4) Don’t forget the human (or nonhuman) body. How long is that woman’s hair? To the middle of her back. How thin is that man’s neck? Just thin enough that the protagonist can encircle it with her hands. How long is this bolt of cloth? As long as the distance from my wrist to my shoulder, with a little left over to flow onto my shoulder. How far can that dragon fly without resting? From one end of the mountain range to the other.

You have an understandable, convenient, and reliable source of measurements available to you in your characters’ bodies, and a set that many people use every day. That goes double for things that your character needs to carry or otherwise handle.

No, there’s no reason to name every measurement in your lexicon after some part of the body. But “He was dangling next to a stone wall, three lengths of his body from the ground” is handy as all hell, especially for moments when the character is a bit busy right now, perhaps because he is dangling next to a stone wall, and doesn’t have the time sit around making calculations.

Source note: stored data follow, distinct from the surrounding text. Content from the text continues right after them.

SevenNet-l3i5 (machine-learned potential) run on rhombohedral hafnium tantalum carbide (HfTaC2) (R-3m) finished: formation energy = -0.87 eV per atom
PBEsol run on hieratite (KSF) finished: formation energy = -3.19 eV per atom [measured: formation enthalpy -2956 kJ/mol (298 K)]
First-principles data

GaHf₆Sb₂ (P6̄2m, #189) / r2SCAN / E_f -0.57 eV per atom
AgPt₃Ti₈ (P4/mmm, #123) / r2SCAN / Ti 3d PDOS per atom integrated over occupied states 2.9 / occupied Ti 3d band centre relative to EF -1.66 eV / Pt 5d PDOS per atom integrated over occupied states 8.9 / occupied Pt 5d band centre relative to EF -4.37 eV / Ag 4d PDOS per atom integrated over occupied states 9.7 / occupied Ag 4d band centre relative to EF -5.38 eV
AlCu₃Te₄ (I4̄2m, #121) / r²SCAN+rVV10 / elastic stiffness constant C11 69.9 GPa / elastic stiffness constant C12 57.7 GPa / elastic stiffness constant C13 55.8 GPa / elastic stiffness constant C33 76.9 GPa / elastic stiffness constant C44 21.0 GPa / elastic stiffness constant C66 20.1 GPa
GaMn₆CaGe₅ (P6̄m2, #187) / r2SCAN / average volume per atom 15.7 Å^3/atom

5) Give your measurements a cultural basis. To return to the case of cycles and years I mentioned above: why do these variations imply about the conception of time? “Cycles” implies a flowing circle of time, the same events repeating over and over again. “Years” probably conjures up a picture of linear time and a number of distinct seasons. Perhaps the people using cycles live near the equator, where seasons do not vary as sharply, while the people using years live in a temperate climate and rely on agriculture. That’s a very basic and simple explanation, but it can become more complicated once you have a basis for it.

Think, too, about events that one culture might consider important and another might not. Most fantasy cultures I’ve read about celebrate their New Year at Midwinter or Midsummer, but that’s by no means universal; the European New Year was once the spring equinox. And what happens in the aforementioned tropical climate, where the change of seasons often means an increase or decrease in the amount of rain, rather than a massive withering or growth? Perhaps the beginning of the new year there is the first day that a certain channel overflows with rainwater, or the day that the first hurricane comes blowing in from the sea. That’s not something a culture in a solidly temperate zone would have to think about. Or the new year might celebrate a holy day or a great cultural hero—something none of the other peoples around them relate to.

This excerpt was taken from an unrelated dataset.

Computed values

Within BEEF-vdW, Rh3CuAl4 (space group Pmmm) is found to have a D(E) averaged from about 0.4 eV below to about 0.4 eV above E_F of 0.377 states/eV per atom.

Keep in mind that people tell legends about the origin of their cultural artifacts even when those legends aren’t accurate. Thus the old tale that certain English measurements came from the body measurements of kings, which was insisted on long after they were standardized. Perhaps your built culture considers that all their careful measurements of length—thumbspan, fingerspan, span, multispan, and their kindred—as the relics of the massive, more advanced society that occupied the area before them, when in reality they carried them in during their migration from the north.

When you have a cosmopolitan world, knowing the different cultural bases for their measurements will also tell you something important about them, and contribute to your worldbuilding.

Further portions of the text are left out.